▶ **To do**
Check the three statements below against the court opinion about the withheld video. For each one, answer yes if it agrees with the opinion or no if it does not, and quote the opinion's deciding words exactly.
1. The video was filed on ECF.
2. Counsel conceded that the defendant did not personally see the video on Facebook.
3. The plaintiff asks for his remaining claims to be dismissed without prejudice.

▶ **Supplied passage**
•••
I adjourned the parties' remaining pretrial deadlines (Dkt. Nos. 71, 74) and directed them to submit a joint letter attaching "each discovery request (including, if applicable, deposition questions) that, in either party's view, required the opposing party to disclose the video," as well as a copy of the video itself. (Dkt. No. 74.) On January 12, 2021, the parties filed the required letter (Joint Ltr.) (Dkt. No. 75), attaching various discovery materials. Those materials reveal that "[p]revious defense counsel" was Assistant Corporation Counsel Alison S. Mitchell, who represented defendant Johnson during the discovery phase of this action and signed his written discovery responses. In one of those responses, dated October 2, 2017, defendant denied that there were any documents or other items responsive to plaintiff's Document Demand No. 13, which sought:

The 37-second video, which could not be filed on ECF, was emailed to the Court. On it, the plaintiff can be heard and seen stating, among other things, "the next person that violates me, gonna get popped." He then displays a revolver to the camera.

All documents, communications, and electronically memorialized information, including without limitation all photographs, video recordings, audio recordings, digital images, or other similar media, concerning the various items of contraband allegedly recovered during the Arrest, including but not limited to the handgun and the marijuana.
(Dkt. No. 75-2, at 24-25.)

During argument on the motions to dismiss and for sanctions, which I heard on January 15, 2021, counsel disagreed on the provenance of the video. Attorney Haider stated that defendant Johnson received it from a confidential informant who told him that the informant "got it from Facebook." Counsel conceded that defendant did not personally see the video on Facebook or any other social media site. Attorney Lumer reported that - according to his client - the video was on a phone of his that was "taken" by an ex-girlfriend several weeks prior to his arrest, but was never posted to his Facebook account or other social media. Plaintiff "assumes" that it was the ex-girlfriend who gave the video to the police.

Analysis

A federal trial court may dismiss an action, at the plaintiff's request, "on terms that the court considers proper." Fed. R. Civ. P. 41(a)(2). Unless the order states otherwise, the dismissal is without prejudice. Id. Here, plaintiff requests that his remaining claims be dismissed with prejudice. Pl. Ltr. at 1. Defendant having joined in that motion, see Def. Ltr. at 1, it will be granted.

Plaintiff also requests discovery sanctions pursuant to Rule 37(d). Pl. Ltr. at 1. The Court agrees with plaintiff that the Law Department improperly withheld the video from production during the discovery phase of this action, and that its discovery misconduct "caused this litigation to continue onward" for another three years, unnecessarily burdening the parties, their counsel, and the Court. Pl. Ltr. at 3. Document Demand No. 13 called for the production of "all . . . video recordings . . . concerning the various items of contraband allegedly recovered during the Arrest, including . . . the handgun." The video now at issue falls squarely within these parameters, was in the possession of the Law Department, and therefore should have been produced.
•••
▶ **Information supplied**
0.1667, 0.8333, 0.1822], ["N", 0.0, 0.0, 0.1822], ["N", 0.1667, 0.3333, 0.1822], ["N", 0.3333, 0.6667, 0.1822], ["N", 0.3333, 0.1667, 0.1822], ["N", 0.5, 0.5, 0.1822], ["N", 0.6667, 0.8333, 0.1822], ["N", 0.5, 0.0, 0.1822], ["N", 0.6667, 0.3333, 0.1822], ["N", 0.8333, 0.6667, 0.1822], ["N", 0.8333, 0.1667, 0.1822], ["Ga", 0.0, 0.5, 0.2245], ["Ga", 0.1667, 0.8333, 0.2245], ["Ga", 0.0, 0.0, 0.2245], ["Ga", 0.1667, 0.3333, 0.2245], ["Ga", 0.3333, 0.6667, 0.2245], ["Ga", 0.3333, 0.1667, 0.2245], ["Ga", 0.5, 0.5, 0.2245], ["Ga", 0.6667, 0.8333, 0.2245], ["Ga", 0.5, 0.0, 0.2245], ["Ga", 0.6667, 0.3333, 0.2245], ["Ga", 0.8333, 0.6667, 0.2245], ["Ga", 0.8333, 0.1667, 0.2245], ["N", 0.1667, 0.6667, 0.2384], ["N", 0.3333, 1.0, 0.2384], ["N", 0.1667, 0.1667, 0.2384], ["N", 0.3333, 0.5, 0.2384], ["N", 0.5, 0.8333, 0.2384], ["N", 0.5, 0.3333, 0.2384], ["N", 0.6667, 0.6667, 0.2384], ["N", 0.8333, 1.0, 0.2384], ["N", 0.6667, 0.1667, 0.2384], ["N", 0.8333, 0.5, 0.2384], ["N", 0.0, 0.8333, 0.2384], ["N", 1.0, 0.3333, 0.2384], ["H", 0.3333, 1.0, 0.2604], ["H", 0.1667, 0.1667, 0.2604], ["H", 0.3333, 0.5, 0.2604], ["H", 0.5, 0.8333, 0.2604], ["H", 0.6667, 0.6667, 0.2604], ["H", 0.6667, 0.1667, 0.2604], ["H", 0.8333, 0.5, 0.2604], ["H", 0.0, 0.8333, 0.2604], ["H", 1.0, 0.3333, 0.2604], ["O", 0.5648, 0.9917, 0.7872], ["Al", 0.0116, 0.88, 0.6584], ["O", 0.0392, 0.4922, 0.7427], ["Al", 0.0321, 0.1442, 0.8808], ["O", 0.7617, 0.9196, 0.7644], ["O", 0.2221, 0.2424, 0.7102], ["O", 0.7916, 0.2925, 0.8265], ["O", 0.4006, 0.4595, 0.7647], ["O", 0.1469, 0.4097, 0.7856], ["O", 0.0929, 0.4799, 0.8981], ["O", 0.3909, 0.6757, 0.7497], ["O", 0.9987, 0.7144, 0.9051], ["O", 0.0195, 0.9507, 0.6929], ["O", 0.9327, 0.1641, 0.7975], ["Y", 0.2654, 0.4591, 0.8714], ["O", 0.6836, 0.348, 0.9593], ["O", 0.9832, 0.6066, 0.7966], ["Y", 0.4043, 0.3518, 0.6797], ["O", 0.8584, 0.7189, 0.6471], ["Al", 0.9227, 0.8198, 0.7214], ["O", 0.1684, 0.2648, 0.9028], ["O", 0.304, 0.8847, 0.7518], ["O", 0.1055, 0.5292, 0.8427], ["O", 0.4367, 0.4675, 0.8965], ["O", 0.5541, 0.9477, 0.9121], ["Y", 0.7899, 0.6369, 0.8051], ["Y", 0.6223, 0.6461, 0.7496], ["O", 0.8534, 0.712, 0.756], ["O", 0.923, 0.881, 0.8103], ["Y", 0.6725, 0.6611, 0.6738], ["O", 0.8533, 0.1901, 0.6493], ["O", 0.9159, 0.1778, 0.7199], ["Al", 0.9266, 0.3472, 0.7201], ["Y", 0.2418, 0.451, 0.7353], ["O", 0.5221, 0.2945, 0.8366], ["O", 0.4335, 0.2007, 0.7555], ["Y", 0.574, 0.1331, 0.8283], ["O", 0.7653, 0.3578, 0.8973], ["O", 0.2809, 0.7432, 0.8015], ["Y", 0.2801, 0.0752, 0.7256], ["O", 0.5354, 0.9197, 0.7136], ["O", 0.269, 0.7422, 0.7004], ["O", 0.6791, 0.8173, 0.9593], ["O", 0.0648, 0.2609, 0.8502], ["Y", 0.4615, 0.82, 0.6709], ["O", 0.4851, 0.9998, 0.6467], ["Y", 0.7155, 0.9219, 0.8105], ["Al", 0.3766, 0.8027, 0.7307], ["Al", 0.5486, 0.8547, 0.8793], ["O", 0.3604, 0.1778, 0.6455], ["O", 0.1955, 0.3363, 0.6482], ["Al", 0.8208, 0.3258, 0.66], ["O", 0.1808, 0.3214, 0.9614], ["O", 0.9541, 0.4802, 0.644], ["O", 0.0798, 0.9316, 0.7456], ["O", 0.3808, 0.7077, 0.9564], ["O", 0.4834, 0.4731, 0.9593], ["O", 0.6447, 0.4642, 0.775], ["Y", 0.024, 0.1599, 0.6803], ["O", 0.3519, 0.0276, 0.8103], ["Y", 0.0738, 0.6403, 0.6769], ["O", 0.835, 0.161, 0.9577], ["Y", 0.8587, 0.7737, 0.8828], ["Y", 0.0315, 0.33, 0.9341], ["O", 0.2534, 0.0925, 0.9617], ["Y", 0.0557, 0.7007, 0.7526], ["Y", 0.6306, 0.3457, 0.7338], ["O", 0.6026, 0.9608, 0.8482], ["O", 0.752, 0.7877, 0.712], ["O", 0.527, 0.4933, 0.6449], ["O", 0.9564, 0.9521, 0.9211], ["O", 0.0104, 0.0215, 0.6421], ["Y", 0.9273, 0.3661, 0.7879], ["Al", 0.3777, 0.9165, 0.7875], ["O", 0.9375, 0.7161, 0.9647], ["Y", 0.9169, 0.3455, 0.8659], ["Al", 0.1235, 0.6664, 0.8217], ["Y", 0.7834, 0.9831, 0.9277], ["O", 0.3757, 0.5412, 0.6911], ["O", 0.1366, 0.8309, 0.6476], ["Y", 0.9851, 0.0218, 0.7732], ["O", 0.2768, 0.6373, 0.6461], ["O", 0.1789, 0.1601, 0.8004], ["Al", 0.415, 0.8648, 0.939], ["O", 0.0865, 0.4221, 0.6915], ["O", 0.4722, 0.1865, 0.696], ["Y", 0.175, 0.7011, 0.8863], ["O", 0.8937, 0.1656, 0.8961], ["O", 0.5892, 0.4904, 0.7088], ["O", 0.7581, 0.6064, 0.851], ["O", 0.7815, 0.2764, 0.7505], ["Y", 0.553, 0.6386, 0.9277], ["O", 0.3154, 0.4157, 0.8266], ["O", 0.3824, 0.7027, 0.8785], ["Y", 0.5983, 0.4192, 0.8773], ["Y", 0.6111, 0.1832, 0.9272], ["Y", 0.4249, 0.3119, 0.795], ["Al", 0.1278, 0.2829, 0.8132], ["Y", 0.0967, 0.8898, 0.9376], ["O", 0.6562, 0.2917, 0.6455], ["Y", 0.3682, 0.5928, 0.7971], ["O", 0.625, 0.8044, 0.6478], ["O", 0.032, 0.9988, 0.8665], ["O", 0.8112, 0.3625, 0.6962], ["Y", 0.3346, 0.2881, 0.9321], ["Y", 0.1398, 0.9806, 0.8305], ["O", 0.1273, 0.7887, 0.8462], ["Al", 0.2327, 0.4882, 0.668], ["O", 0.6052, 0.698, 0.8004], ["O", 0.9765, 0.7004, 0.7082], ["O", 0.2669, 0.8497, 0.9227], ["O", 0.4939, 0.012, 0.9619], ["Al", 0.4938, 0.1535, 0.6598], ["O", 0.714, 0.5956, 0.9126], ["O", 0.4699, 0.2302, 0.9075], ["Y", 0.8532, 0.5324, 0.9331], ["O", 0.6788, 0.8163, 0.8915], ["O", 0.9995, 0.4828, 0.9587], ["Y", 0.7056, 0.0495, 0.7426]]}, "definitions": "The barrier for holes is the channel's valence edge less the insulator's, and that for electrons is the insulator's conduction edge less the channel's. By our own rule, the glass's valence edge passes over one filled level for every 20 anions, which in oxides usually puts it 0.2 to 0.7 eV under the highest, and with nitrogen can put it further. Its conduction edge passes over up to as many empty levels that are spread over fewer than ten atoms.", "run_times": ["r²SCAN and HSE06 on the channel's crystal (4 atoms): 11 s on 16 vCPUs (Intel Xeon).", "melt, quench and vibrations of the glass with PET-MAD, 6 runs (100 atoms): 963 to 3,438 s each on 4 vCPUs (AMD EPYC, Intel Xeon).", "r²SCAN relaxation of the glass in the DFT code, 6 runs (100 atoms): 77 to 180 s each on 16 vCPUs (AMD EPYC, Intel Xeon).", "levels of the glass in the DFT code, once with HSE06 and twice with dielectric-dependent PBE0, 6 runs (100 atoms): 174 to 291 s each on 16 vCPUs (AMD EPYC, Intel Xeon).", "melt and quench of the insulator on the channel with PET-MAD, 10 runs (287 atoms): 664 to 2,624 s each on 16 vCPUs (AMD EPYC, Intel Xeon).", "r²SCAN relaxation of the stack in the DFT code, 10 runs (377 atoms): 373 to 701 s each on 16 vCPUs (AMD EPYC, Intel Xeon)."]}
•••
▶ **Exercise response**
1. No: "The 37-second video, which could not be filed on ECF, was emailed to the Court."
2. Yes: "Counsel conceded that defendant did not personally see the video on Facebook or any other social media site."
3. No: "plaintiff requests that his remaining claims be dismissed with prejudice."